August 22, 1683. (')

Your's entirely,

J. OWEN.

LETTER XIII.

ROBERT RICH, Earl of Warwick, to CROMWELL, in reply to a letter of condolence on the loss of a near relative.

MY LORD,

11th March, 1658.

My pen and my heart were ever your Lordship's servants; now they are become your debtors. This

(1) The Doctor died on the 24th of August.

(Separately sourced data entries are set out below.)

Simulation summary

r²SCAN predicts that Gd1 O3 Sc1 (Pnma, #62) has a phonon mean free path at 50% cumulative lattice thermal conductivity at 300 K (BTE, r2SCAN) of 57.0 nm and a 4-phonon to total scattering rate ratio for heat-carrying modes (phonon BTE, r2SCAN, 300 K) of 14.5 %. r²SCAN+rVV10 predicts that Cr1 P1 S2 Se2 (C2/m, #12) has a phonon mean free path at 50% cumulative lattice thermal conductivity at 300 K (BTE, r2SCAN) of 68.5 nm and a 4-phonon to total scattering rate ratio for heat-carrying modes (phonon BTE, r2SCAN, 300 K) of 7.2 %.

Calculated properties

- Bi₃S₉Sb₂Sc in P3m1: PBE0 computed VBM–CBM gap 1.68 eV
- HfAlGe in Cmcm, +0.75% biaxial strain in the (001) plane: vdW-DF-C09 DOS within ~0.2 eV of EF 0.420 states/eV per atom
- As2O5 in P63/mmc: PBEsol+D3(BJ) reciprocal of the direction-averaged inverse hole effective mass 1.796 m₀
- CdPbSTe in R3m, +1.5% biaxial strain in the (0001) plane: LAK computed VBM–CBM gap 0.64 eV
- Fe3CoPdIr in P3m1: MS-PBEl total magnetic moment per atom 1.83 μB/atom
- C₂I₆La₆Si in C2/m: TASK (remark: doubtful) reciprocal of the direction-averaged inverse hole effective mass 2.912 m₀
- CuSiSr in P6₃/mmc: hybrid DFT (HSE06) formation energy per atom -0.32 eV/atom
- Bi₃CrS₂Se₆ in C2/m: rev-vdW-DF2 (remark: doubtful: it relaxed to a cell whose proportions differ from the given one's by over 8%) formation energy per atom -0.24 eV/atom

Computed values

* TaWV$_2$S$_8$ (No. 156): PBEsol+SOC magnetic moment 0.14 μB/atom
* ZrSi$_4$C$_5$ (No. 156): r2SCAN frequency of the lowest Γ-point optical mode (negative values denote imaginary frequencies) 29.91 cm^-1
* InSbS$_3$ (No. 36): HSE06+D3(BJ) CBM effective mass 0.30 m_0
* ScCo2ZnGe2 (P-3m1): vdW-DF2 density of states N(E) averaged over approximately E$_F$ ± 0.2 eV 0.721 states/eV per atom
Computed values

Q: What does HSE06@PBE give for a sheet of P-AuBr (4 layers)?
A: The calculated bandgap energy is 2.5 eV.

Task: estimate the HSE06@PBE result for a sheet of beta-GaSe in P63/mmc, no. 194 (4 layers).
Answer: calculated bandgap energy 1.8 eV
Experiment gives GaSe (P63/mmc) a band gap of 3.0 eV (film, doped, 2 layers, 77 K, scanning tunnelling spectroscopy).

Q: What does DFT (PBE) give for Ta2VNb3C6 in C2/m?
A: The calculated bandgap energy is 0.0 eV.

Task: estimate the HSE06@PBE result for rock-salt RbF.
Answer: calculated bandgap energy 7.8 eV
As measured, it has a band gap of 10.0 eV (cubic NaCl).

Task: estimate the HSE06@PBE result for a sheet of Sb2Se3 in Pnma, no. 62 (2 layers).
Answer: calculated bandgap energy 1.2 eV
Measurements on bulk Sb2Se3 (orthorhombic, Pnma) find a band gap of 1.2 eV (0 K, approximate).

Task: estimate the DFT-LDA result for a (10-10) slab of Ni2In3 in P-3m1, no. 164 (11.3 Å film).
Answer: calculated bandgap energy 0.0 eV

Task: estimate the HSE06 hybrid DFT result for AlBAs2 in R3m, no. 160.
Answer: calculated bandgap energy 1.2 eV

Q: What does HSE06@PBE give for HfZrSn2S8 in Pm, no. 6?
A: The calculated bandgap energy is 1.7 eV.

Q: What does r2SCAN meta-GGA give for Sc3InGa2N6 in C2/m, no. 12?
A: The calculated bandgap energy is 2.1 eV.

Q: What does r2SCAN+rVV10 give for a sheet of HfS2 in P63mc, no. 186 (1 layer)?
A: The calculated bandgap energy is 1.5 eV.
In experiments on bulk HfS2 (1T, CdI2-type, P-3m1), the band gap is 1.99 eV (300 K, optical absorption).

Q: What does PBE0@PBE give for a (100) slab of Ge5Si in Imm2, no. 44 (4.0 Å film, hydrogen-capped)?
A: The calculated bandgap energy is 3.3 eV.

Q: What does SCAN give for a (11-20) slab of Hg2SeTe in P3m1, no. 156 (4.6 Å film)?
A: The calculated bandgap energy is 1.6 eV.

Task: estimate the r2SCAN meta-GGA result for TaWMoP3 in Amm2, no. 38.
Answer: calculated bandgap energy 0.0 eV

Task: estimate the DFT-LDA result for HfTaSi4 in P21/m, no. 11.
Answer: calculated bandgap energy 0.0 eV

Q: What does HSE06@PBE give for Rb3Au3Sb2 in R-3m, no. 166?
A: The calculated bandgap energy is 1.5 eV.

Q: What does DFT (PBE) give for a (001) slab of monoclinic ZnWO4 (10.0 Å film)?
A: The calculated bandgap energy is 3.3 eV.

Task: estimate the DFT-LDA result for the (100) surface of Au4O3S3 in C2 (17.1 Å film).
Answer: calculated bandgap energy 0.2 eV

Task: estimate the r2SCAN+D3(BJ) result for a (100) film of InGaAlAs3 (about 8 Å thick ({100} on the underlying tetragonal axes), with P for the outermost As).
Answer: calculated bandgap energy 1.4 eV

Task: estimate the HSE06@PBE result for a sheet of WMoTe4 in C2/m, no. 12 (2 layers).
Answer: calculated bandgap energy 1.4 eV

Task: estimate the DFT (PBE) result for HfTiH4 in R-3m, no. 166.
Answer: calculated bandgap energy 0.0 eV

Q: What does r2SCAN meta-GGA give for SnC3Si8 in Cm, no. 8?
A: The calculated bandgap energy is 0.0 eV.

Task: estimate the DFT (PBE) result for a sheet of CdCl2 in R-3m, no. 166 (1 layer).
Answer: calculated bandgap energy 3.9 eV
As measured, bulk CdCl2 (R-3m) has a band gap of 6.4 eV (single crystal, near-normal-incidence reflectance).

Q: What does DFT (PBE) give for HfZr2NbN4 in P-6m2, no. 187?
A: The calculated bandgap energy is 0.0 eV.

Task: estimate the rSCAN result for a (11-20) slab of HgZnSeTe in R3m, no. 160 (6.5 Å film).
Answer: calculated bandgap energy 1.3 eV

As2Se3 [P-3m1, #164] | HSE06+D3 | electron effective mass m* 0.14 m_e; vs observed: As2Se3 (phase not stated): electron mass 0.36 m_e
BaBiFMg [P4/nmm, #129] | r2SCAN+D3(BJ)-ATM | electron effective mass m* 0.34 m_e
Pb2SrTe3 [C2/m, #12] | DFT-HSE06 (remark: doubtful) | electron effective mass m* 0.17 m_e
Cl3FO6Te4 [P1, #1] | r2SCAN+D3(BJ) | electron effective mass m* 0.69 m_e
Cd2HgMg2S5 [Cm, #8] | DFT-r2SCAN | electron effective mass m* 0.21 m_e
BeMg3Po4 [P-43m, #215] | DFT-r2SCAN | electron effective mass m* 0.11 m_e
CdHgMg2Se4 [Cm, #8] | DFT-r2SCAN | electron effective mass m* 0.15 m_e
P8SiSn3Zn4 [C2, #5] | DFT-PBEsol | electron effective mass m* 0.31 m_e
ordered WS1.5Se0.5 [Cm, #8], isolated sheet, 1L | r2SCAN+rVV10 | electron effective mass m* 0.36 m_e
Br6Li2RbSb [R-3, #148] | DFT-PBEsol | electron effective mass m* 0.72 m_e
AuGaS2 [R-3m, #166] | optPBE-vdW | electron effective mass m* 0.26 m_e
Mg5O6Sr [C2/m, #12] | vdW-DF-cx | electron effective mass m* 0.32 m_e
Al3GaN7Y3 [Cm, #8] | DFT-r2SCAN | electron effective mass m* 0.31 m_e
As3B2In2P [Cm, #8] | HSE12s | electron effective mass m* 0.25 m_e
Ca2MgTe3 [Immm, #71] | DFT-PBEsol (remark: doubtful) | electron effective mass m* 0.36 m_e
BiSbSeTe2 [Cm, #8] | DFT (LDA) | electron effective mass m* 0.15 m_e
Cd4MgS3Te2 [I-4m2, #119] | WC | electron effective mass m* 0.11 m_e
YSiTe3 [P-31m], sheet, 2 layers | HISS | electron effective mass m* 0.32 m_e
Ag2GeTe3 [Cmc21, #36] | r2SCAN+D3(BJ)-ATM | electron effective mass m* 0.06 m_e
Y2LuScO6 [P-6m2] | DFT-r2SCAN | electron effective mass m* 0.93 m_e
AsSe2 [C2/m, #12], isolated sheet, 1L | rVV10 | electron effective mass m* 0.34 m_e
AuRbS2 [P4/mbm, #127] | DFT-r2SCAN | electron effective mass m* 0.66 m_e
CdCsCuS2 [Cmme, #67] | DFT-r2SCAN | electron effective mass m* 0.39 m_e
O4SiTi [P-421m, #113] | r2SCAN+D3(BJ)-ATM | electron effective mass m* 2.28 m_e
Br4CrLi [P2/m, #10], isolated sheet, layer count 2 | HISS | electron effective mass m* 0.96 m_e
MgPbSSe [P-6m2, #187] | DFT-r2SCAN (remark: doubtful) | electron effective mass m* 0.68 m_e
CsKLi2Se4Ti [P2, #3] | LMBJ (remark: doubtful) | electron effective mass m* 2.26 m_e
Cs2BaI4 [C2/m] | TASK | electron effective mass m* 0.74 m_e
PtS6SnTi [R3, #146], isolated sheet, layer count 3 | HSEsol | electron effective mass m* 0.95 m_e
Al2O6Sr3 [I4/mmm, #139] | DFT-PBEsol | electron effective mass m* 0.55 m_e
Ag2GeMgSe4 [C2, #5] | DFT-PBEsol | electron effective mass m* 0.07 m_e
F4HNa5 [C2/m, #12] | DFT-r2SCAN | electron effective mass m* 0.71 m_e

DFT results

## Hf3TiIn (Cmcm, #63), (001) surface plane, 8.7 Å thick film
HISS results
remark: doubtful: it includes the strain energy of another functional's geometry
surface energy: 1.81 J m-2

## PdAgTl2Cl6 (Fm-3m, #225), Tl_Ag[0], 40 atoms/cell
GGA-PBEsol results
electronic density of states near the Fermi level (within about 0.4 eV): 0.212 states/eV per atom

## B7P4AsSb2 (Cm)
r²SCAN results
calculated maximum bandgap in the neighbourhood of the Fermi energy: 0.862 eV
calculated energy of the lowest unoccupied state relative to the highest occupied state: 0.862 eV

## Cs4Mg2Pb2As3P (Fmm2)
HSE results
electronic density of states near the Fermi level (within about 0.4 eV): 0.166 states/eV per atom

## RbTl2TaSe4 (I-42m)
RS-DDH results
median of the energy distribution of optical transitions: 5.494 eV

## HfTiAuCu (P4mm, #99)
r²SCAN results
a-axis length: 3.302 Å
cell length c: 6.135 Å

## AuAl8 (I4/mmm, #139), (001) surface plane, 4.0 Å thick film
HSE03 results
calculated band gap: 0.00 eV

## Zr3W3N4 (C2, #5), (100) surface plane, 3.9 Å thick film
r2SCAN+SOC results
E_vac − E_F: 3.23 eV

## MgCu2SiSe4 (Pmn21, #31)
r²SCAN results
a-axis length: 7.956 Å
length of lattice vector b: 6.782 Å
cell length c: 6.514 Å
measured: a = 7.953, b = 6.797, c = 6.507 Å (single crystal, 293 K, single-crystal X-ray diffraction, on the paper's own axes)

## 21R-SiC (R3m), Na substituting for Si (site 6 of 7), 14.3% Na
mTASK results
remark: doubtful: the cells may differ in a second way, such as a distortion that only some of them made, so their differences needn't come from the stated change
total magnetic moment per cell: 0.991 μ_B
largest local spin magnetic moment μ_spin: 0.281 μ_B

## Sn4S5SeTe2 (Pm)
rev-vdW-DF2 results
electronic density of states near the Fermi level (within about 0.4 eV): 0.230 states/eV per atom

## Zr2PS2 (R-3m), Se substituting for S, 1 in 14
HSE06+D3(BJ) results
ΔE_sub: 0.41 eV

## CsKPdH2 (I4mm), (110) surface, 6.0 Å film
r²SCAN results
E_vac − E_CBM: 1.14 eV

## Pb2CdTe3 (P-3m1, #164)
PET-OMat-S (machine-learned potential) results
average volume per atom: 33.2 Å³/atom

## La2FeCoO6 (R-3, #148)
r²SCAN results
largest local spin magnetic moment μ_spin: 3.880 μ_B

## ordered KTe0.5Se1.5 (P21/c, #14)
r²SCAN results
average volume per atom: 36.3 Å³/atom

## AuAg2Sn (I-4m2), Cu substituting for Au, 1 in 8
r²SCAN results
ΔE_sub: 0.57 eV

## Mn12W2CrFe (Imm2, #44)
r²SCAN results
remark: doubtful
average volume per atom: 13.1 Å³/atom

## Ca5MnP4 (Cm, #8), (010) surface plane, 4.0 Å thick film
HSE results
remark: not the ground state
magnetization M: 0.50 μB per atom

## Ta4SnC2P (P-6m2)
HSE results
remark: doubtful: it includes the strain energy of another functional's geometry
formation enthalpy: -0.68 eV atom⁻¹

## geikielite (MgTiO3) (R-3, #148), Br_O, 1 out of 24
HSE results
calculated maximum bandgap in the neighbourhood of the Fermi energy: 2.864 eV
calculated energy of the lowest unoccupied state relative to the highest occupied state: 1.999 eV
total magnetic moment per cell: 1 μ_B
largest local spin magnetic moment μ_spin: 0.406 μ_B
measured: undoped MgTiO3 (geikielite, R-3): band gap = 3.7 eV

## Ba2Pt2In (C2/c), (010) surface, 12.4 Å film
r²SCAN results
electronic density of states near the Fermi level (within about 0.2 eV): 0.506 states/eV per atom

## ordered SnS0.2Se0.8 (I4/mmm, #139), (100) surface plane, 4.2 Å thick film
LDA results
E_vac − E_CBM: 3.99 eV

## V3C (Pmmn, #59)
LDA results
remark: doubtful: it includes the strain energy of another functional's geometry
formation enthalpy: -0.31 eV atom⁻¹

First-principles data

Cs2 H1 K1 O8 Se2 in C2/m; HSE06 hybrid DFT; calculated minimum direct band gap: 6.095 eV
Hf4 N3 in R-3m, +1.5% biaxial strain in the (0001) plane; DFT (PBEsol); calculated bandgap energy: 0.00 eV
Fe1 Pd8 in I4/mmm; SevenNet-0 (machine-learned potential); incompressibility: 157 GPa
Al3 Mn4 in I4/mmm; r2SCAN meta-GGA; V/N: 11.7 Å^3/atom
Au3 Mo1 in Pmmn; r2SCAN meta-GGA (remark: doubtful); reflectance (589 nm): 50.34 %; n at 589 nm: 3.471; optical constant k at λ = 589 nm: 2.823; n at 193 nm: 1.441; optical constant k at λ = 193 nm: 2.202
Ge4 Ni1 Ti1 in F222; HSEsol+SOC; calculated bandgap energy: 0.00 eV
Cr2 Cu2 Pb2 S5 Te1 in Pm; mBJ; largest atomic spin magnetic moment: 2.809 Bohr magnetons
Al1 N2 Nb3 in P63/mmc; r2SCAN+rVV10; DOS near EF (about ±0.4 eV): 0.568 states/eV per atom
Ba1 Nb7 O9 in P4/mmm; r2SCAN meta-GGA; lattice parameter a: 4.201 Å; lattice parameter c: 12.44 Å; D_calc: 7.043 g/cm3; average nearest-neighbor distance: 2.141 Å; vs observed: a = 4.195, c = 12.426 Å (diffraction)
Cs2 K1 Rb1 Se6 in Cm; MS0; calculated minimum direct band gap: 1.446 eV
Al2 Ir3 Ta1 in P63/mmc; DFT (PBEsol); min. optical phonon freq. at Γ (imag. as negative): 58.49 cm-1
O8 Ta3 in Pmma, +1.5% uniaxial strain along [010]; DFT-LDA; DOS near EF (about ±0.4 eV): 0.409 states/eV per atom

First-principles data

1. Si2Se3 (space group P-31m), on the lattice of Si2Te3: LAK 589 nm reflectivity 28.50 %, RI at 589 nm 3.187, extinction coefficient k at 589 nm 0.546, RI at 193 nm 1.920, extinction coefficient k at 193 nm 1.940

MnFeZn4 (space group Immm), +3.38% shear strain between [100] and [001]; vdW-DF-cx; net magnetic moment μ: 0.85 μ_B/atom
L12 trinickel aluminide; PBEsol; net magnetic moment μ: 0.18 μ_B/atom; vs lab value: saturation moment per atom 0.0563 μB (magnetization measurement)
hexagonal Laves phase Mn2Co3Ge (space group P63/mmc), -1.5% biaxial strain in the (11-20) plane, other dimensions held; HSE06; net magnetic moment μ: 2.22 μ_B/atom
CeRuSbO (space group P4/nmm), on the lattice of CeRuAsO; rev-vdW-DF2; net magnetic moment μ: 0.14 μ_B/atom
PbBi$_2$FeO$_6$ (space group R3), R3 chemical order, 42% hetero-pairs; PBEsol; net magnetic moment μ: 0.20 μ_B/atom
vanadyl difluoride (space group Imm2), ++−− spin pattern; LDA; net magnetic moment μ: 0.00 μ_B/atom
Cs2RbVOF5 (space group I4mm); SCAN+rVV10; net magnetic moment μ: 0.10 μ_B/atom
Mn2IrRu2PtAl2 (space group P-4m2), on the lattice of Mn2IrCo2PtAl2; r²SCAN; net magnetic moment μ: 0.89 μ_B/atom
MnLi$_2$GeSe$_4$ (space group I$\bar{4}$2m), collinear up-up-down state; PBEsol+U; net magnetic moment μ: 0.21 μ_B/atom
Cu$_2$Ag$_2$Ni$_3$ (space group C2/m), lattice fixed to that of Pd$_3$Ag$_2$Cu$_2$; HSE06; net magnetic moment μ: 0.43 μ_B/atom
Mn3GaVSe8 (space group R3m), -1% biaxial strain in the (0001) plane; r²SCAN (remark: doubtful); net magnetic moment μ: 0.54 μ_B/atom
Pt$_5$Cr (space group P4/mmm); r²SCAN; net magnetic moment μ: 0.39 μ_B/atom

Formula & System & Method & Remark & Result \\
\hline
clean (110) facet of W & reaction Hf(MeCp)2Me(OMe) → Hf(MeCp)2(OMe)* + Me* (Hf(MeCp)2Me(OMe) = methoxo(methyl)bis(methylcyclopentadienyl)hafnium), in-plane cell area 1.13 nm² & r²SCAN+rVV10 & this method missed its lab check on barriers; a lower path may exist; crowded by its periodic images; the saddle may be that of another motion & transition-state energy (relative to the separated reactants) -3.08 eV \\
clean (0001) facet of Ru & reaction Ru(tmm)(CO)3 → Ru(tmm)(CO)2* + CO* (Ru(tmm)(CO)3 = tricarbonyl(trimethylenemethane)ruthenium) at a full inhibitor layer of pyridine (bound by pyridine → pyridine*; 2.5 per nm²), in-plane cell area 1.57 nm² & r²SCAN+rVV10 & not checked against measurements; the inhibitors move aside, over an unknown barrier; the top may be a constrained point on the way into the layer & transition-state energy (relative to the separated reactants) 0.65 eV; shift of the transition-state energy by the inhibitor (inhibited less uninhibited surface, each at its best site) 4.59 eV \\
First-principles data

tetragonal HfZr4C5(1 1 0) in I4/mmm, 7.0 Å film by r²SCAN → mean nearest-neighbour distance 2.282 angstrom, film thickness measured between the outermost atomic centers 4.623 angstrom, minimum distance between any two atoms 2.223 angstrom
monoclinic B3PAsSb(0 1 0) in Cm, 8.5 Å film by GGA-PBEsol → surface energy 1.55 J/m²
Calculated properties

rhombohedral WS2, freestanding sheet, 5 layers | DFT-LDA (remark: doubtful) | VBM depth below vacuum: 4.8 eV; vs experiment: WS2 (R3m): ionisation energy = 5.74 eV (film, 1 layer)
rhombohedral Cu5NiO8 in #166 | CHGNet 0.3.0 (machine-learned potential) | transverse elastic wave velocity in the polycrystal: 2.191 km/s | Debye characteristic temperature from elastic data: 340.5 K
trigonal ordered InAs0.5Sb0.5 in #156, neutral antisite As on the Sb sublattice (As_Sb), 36-atom cell, from the pure elements | DFT-LDA (remark: doubtful: it includes the strain energy of another functional's geometry) | E_f: -0.1 eV
SnGeSe2 in Cmc21, (110) surface, 4.2 Å film | DFT-LDA | electron affinity χ: 4.3 eV
orthorhombic TaB in #63, (001) surface, 9.4 Å film | DFT (PBE) | mean density of states in a window of roughly ±0.2 eV centred on EF: 0.276 states/eV per atom
zinc-blende AlP in #216, (110) surface, 7.7 Å film | DFT-LDA | VBM depth below vacuum: 5.8 eV
monoclinic ordered NiPtGe0.5Si1.5 in #6 | r2SCAN meta-GGA | mean density of states in a window of roughly ±0.4 eV centred on EF: 0.286 states/eV per atom | ΔE_mix vs. Pm Ni4GeSi3 and Pm Pt4GeSi3: 7.608 meV/atom
trigonal ZrPI in #156 | HSEsol | calculated bandgap: 2.1 eV
TiAl in P-6m2 | DFT-LDA (remark: doubtful: it includes the strain energy of another functional's geometry) | formation energy per atom: -0.3 eV per atom; vs experiment: TiAl (P4/mmm): formation enthalpy = -75 kJ/mol, or -0.389 eV/atom (298 K)
MgZn4CdO6 in C2 | DFT (PBEsol) | formation energy per atom: -1.6 eV per atom
cubic ordered InSb0.25P0.75 in #215 | MACE-MPA-0 (machine-learned potential) | bulk elastic modulus: 59 GPa
BiSbSe2Te in R3m, sheet, 2 layers | optB88-vdW (remark: doubtful) | VBM depth below vacuum: 5.8 eV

DFT results

- SiO2 (amorphous, densified), one Cl2 molecule: transition-state theory on r2SCAN+rVV10 (remark: not checked against measurements; the glass is a bond-switching model; for the intact gas, which may also react with the glass; uncertain by an order of magnitude or more; a real film may be far more permeable; in some cells a lower path may be missing) base-10 logarithm of the dilute-gas permeability P in mol/(m s Pa) at 25 °C, median across 5 cells -72.5, base-10 logarithm of the dilute-gas permeability P in mol/(m s Pa) at 200 °C, median across 5 cells -51.8, base-10 logarithm of the dilute-gas permeability P in mol/(m s Pa) at 400 °C, median across 5 cells -41.3, base-10 logarithm of the dilute-gas permeability P in mol/(m s Pa) at 900 °C, median across 5 cells -30.6
- OSG (SiCOH) with two methyl groups per three Si atoms (modeled as Si27C18O45H54), one NH3 molecule, at the limiting aperture of a single model cell, centered 1.89 Å from the closest atom of the undeformed glass, with a nearest contact of 1.87 Å from diffusant H to network H: transition-state theory on r2SCAN+rVV10 (remark: not checked against measurements; the glass is a bond-switching model; a lower path may be missing; uncertain by an order of magnitude or more; a real film may be far more permeable) decimal logarithm of the permeability P (mol m⁻¹ s⁻¹ Pa⁻¹) of that simulation cell in the dilute-gas limit at 25 °C -23.2, decimal logarithm of the permeability P (mol m⁻¹ s⁻¹ Pa⁻¹) of that simulation cell in the dilute-gas limit at 200 °C -20.3, decimal logarithm of the permeability P (mol m⁻¹ s⁻¹ Pa⁻¹) of that simulation cell in the dilute-gas limit at 400 °C -18.7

Computed values

With rigid-ion Morse (force field), we obtain for zirconia [Pca21, No. 29] (under uniaxial strain of +0.75% in the [001] direction) a volume per atom of 11.5 Å3/atom. When unstrained ZrO2 (Pca21) is measured, the volume is 11.28 Å³/atom (diffraction).
With rev-vdW-DF2, we obtain for Cr2OTeI2 [Pmm2, No. 25] a volume per atom of 25.3 Å3/atom.
Calculations on Mn3SnN [R-3m, No. 166] (under biaxial strain of +0.8% in the (0001) plane) with MACE-MPA-0 (machine-learned potential) yield a volume per atom of 12.6 Å3/atom.
Calculations on C11b molybdenum digermanide (under biaxial strain of -1% in the (001) plane) with GGA-PBEsol yield a volume per atom of 14.6 Å3/atom. Experimentally, unstrained MoGe2 (Pnma) has a volume of 15.65 Å³/atom (diffraction).
With GGA-PBEsol, we obtain for Li2PtCd [F-43m, No. 216] a volume per atom of 15.6 Å3/atom.
Calculations on LaYCo4P4 [C2/m, No. 12] (spins antiparallel between neighbouring (110) planes) with GGA-PBE yield a volume per atom of 14.5 Å3/atom.
With PET-OMAD-S (machine-learned potential), we obtain for ordered CdSe0.25Te0.75 [R3m, No. 160] a volume per atom of 32.7 Å3/atom.
Calculations on MgAl2HfO6 [P-3m1, No. 164] with r²SCAN yield a volume per atom of 10.5 Å3/atom.
With PBE+U, we obtain for CoNiZn2O4 [C2/m, No. 12] a volume per atom of 9.9 Å3/atom.
With revTPSS, we obtain for rock-salt AlAs [Fm-3m] a volume per atom of 18.1 Å3/atom. As measured, AlAs (F-43m) has a volume of 22.67 Å³/atom (diffraction).
With GGA-PBE, we obtain for HfWN2 [P-6m2, No. 187] (ordered P-6m2 structure with 25% unlike-atom pairs) a volume per atom of 11.1 Å3/atom.
Calculations on cadmium dolomite (Mg0.5Cd0.5CO3) (under biaxial strain of -1% in the (0001) plane) with GGA-PBE yield a volume per atom of 10.6 Å3/atom. Experimentally, unstrained Mg0.5Cd0.5CO3 (R-3) has a volume of 10.30 Å³/atom (diffraction).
[r2SCAN+rVV10] non-crystalline silicon aluminum boron magnesium oxide (Al/(Si+Al+B+Mg) = 0.28, B/(Si+Al+B+Mg) = 0.2, Mg/(Si+Al+B+Mg) = 0.17) (remark: a learned potential made the glass; this method failed its lab check; its conductivities tend to be low): κ at 300 K in the Allen-Feldman model = 0.923 W m-1 K-1, Dth at 300 K = 0.456 mm²/s
[r2SCAN+rVV10] amorphous Ge23Sb18Se41Te18 (remark: a learned potential made the glass; this method failed its lab check; its conductivities tend to be low): κ at 300 K in the Allen-Feldman model = 0.155 W m-1 K-1, Dth at 300 K = 0.120 mm²/s
[r2SCAN+rVV10] non-crystalline titanium yttrium oxide (Ti₀.₈₈Y₀.₁₂O₁.₉₄) (remark: a learned potential made the glass; this method failed its lab check; its conductivities tend to be low): κ at 300 K in the Allen-Feldman model = 1.18 W m-1 K-1, Dth at 300 K = 0.444 mm²/s
[r2SCAN+rVV10] non-crystalline Se-Sb-Ag (25 at.% Sb and 7 at.% Ag, balance Se) (remark: a learned potential made the glass; this method failed its lab check; its conductivities tend to be low): κ at 300 K in the Allen-Feldman model = 0.170 W m-1 K-1, Dth at 300 K = 0.123 mm²/s
[r2SCAN+rVV10] non-crystalline indium gallium zinc tin oxide (Ga/(In+Ga+Zn+Sn) = 0.18, Zn/(In+Ga+Zn+Sn) = 0.15, Sn/(In+Ga+Zn+Sn) = 0.14) (remark: a learned potential made the glass; this method failed its lab check; its conductivities tend to be low): κ at 300 K in the Allen-Feldman model = 0.815 W m-1 K-1, Dth at 300 K = 0.320 mm²/s
[r2SCAN+rVV10] non-crystalline Se-Sb (23 at.% Sb, balance Se) (remark: a learned potential made the glass; this method failed its lab check; its conductivities tend to be low): κ at 300 K in the Allen-Feldman model = 0.149 W m-1 K-1, Dth at 300 K = 0.113 mm²/s
[r2SCAN+rVV10] non-crystalline silicon magnesium oxide (Si₀.₉₅Mg₀.₀₅O₁.₉₅) (remark: a learned potential made the glass; this method failed its lab check; its conductivities tend to be low): κ at 300 K in the Allen-Feldman model = 0.964 W m-1 K-1, Dth at 300 K = 0.581 mm²/s
[r2SCAN+rVV10] non-crystalline Ge-Se-As (35 at.% Se and 30 at.% As, balance Ge) (remark: a learned potential made the glass; this method failed its lab check; its conductivities tend to be low): κ at 300 K in the Allen-Feldman model = 0.186 W m-1 K-1, Dth at 300 K = 0.127 mm²/s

paper cannot enough confess my obligation, and much less discharge it, for your seasonable and sympathizing letters, which (besides the value they derive from so worthy a hand) express such faithful affections, and administer such Christian advice, as renders them beyond measure welcome and dear to me. And, although my heaviness and distraction of thoughts persuades me rather to peruse those excellent lines than to answer them, and to take relief from them rather than to make a return to them, yet I must not be so indulgent to mine own sorrows, as to lose this opportunity of being thankful to your lordship for so great a favour. My Lord, I dare not be insensible of that hand which hath laid a very sharp and awaking affliction upon me; but we may not be so presumptuous as to make choice of our own rod, or, so much as in thought, to detract from or diminish the justice, and wisdom, and goodness of God in those hard events, which must all stand inviolable, when millions of such worms as I am are gone to dust. I must need say, I have lost a dear and comfortable relation, one in whom I had much determined my affections and lodged my hopes, which are now rebuked and withered by a hasty and early death; but my property in him was inferior to his who hath taken him, and I must rest my heart in his proceedings, making it my care and suit that those evils which cannot be averted may be sanctified. In order to which I desire, from this one sad instance, to argue the whole world of vanity and variableness. Alas! what a staff of reed are these things, which have

no stay in themselves, and therefore can give none to us. They witness their own impotency, and themselves admonish us to pitch our rest above this sphere of changeable mortality, and to cast anchor in heaven, while we can find no hold at all on earth. Assuredly he that will have and hold a right tranquillity, must found it in a sweet fruition of God, which whosoever wants may be secure, but cannot be quiet. My lord, all this is but a broken echo of your pious counsel, which gives such ease to my oppressed mind, that I can scarce forbid my pen being tedious. Only it remembers your lordship's many weighty and noble employments, which, together with your prudent, heroic, and honourable managery of them, I do here congratulate as well as my grief will give me leave. Others' goodness is their own; yours is a whole country's, yea, three kingdoms', for which you justly possess interest and renown with wise and good men: virtue is a thousand escutcheons. Go on my lord; go on happily, to love religion, to exemplify it. May your lordship long continue an instrument of use, a pattern of virtue, and a precedent of glory. This is the inward and affectionate prayer of,

My, Lord,

Your Lordship's most affectionate servant,

WARWICK.

LETTER XIV.

LADY RUSSELL to DR. FITZWILLIAM, about two months after the execution of her noble husband.-Faith wrestling with overwhelming sorrow.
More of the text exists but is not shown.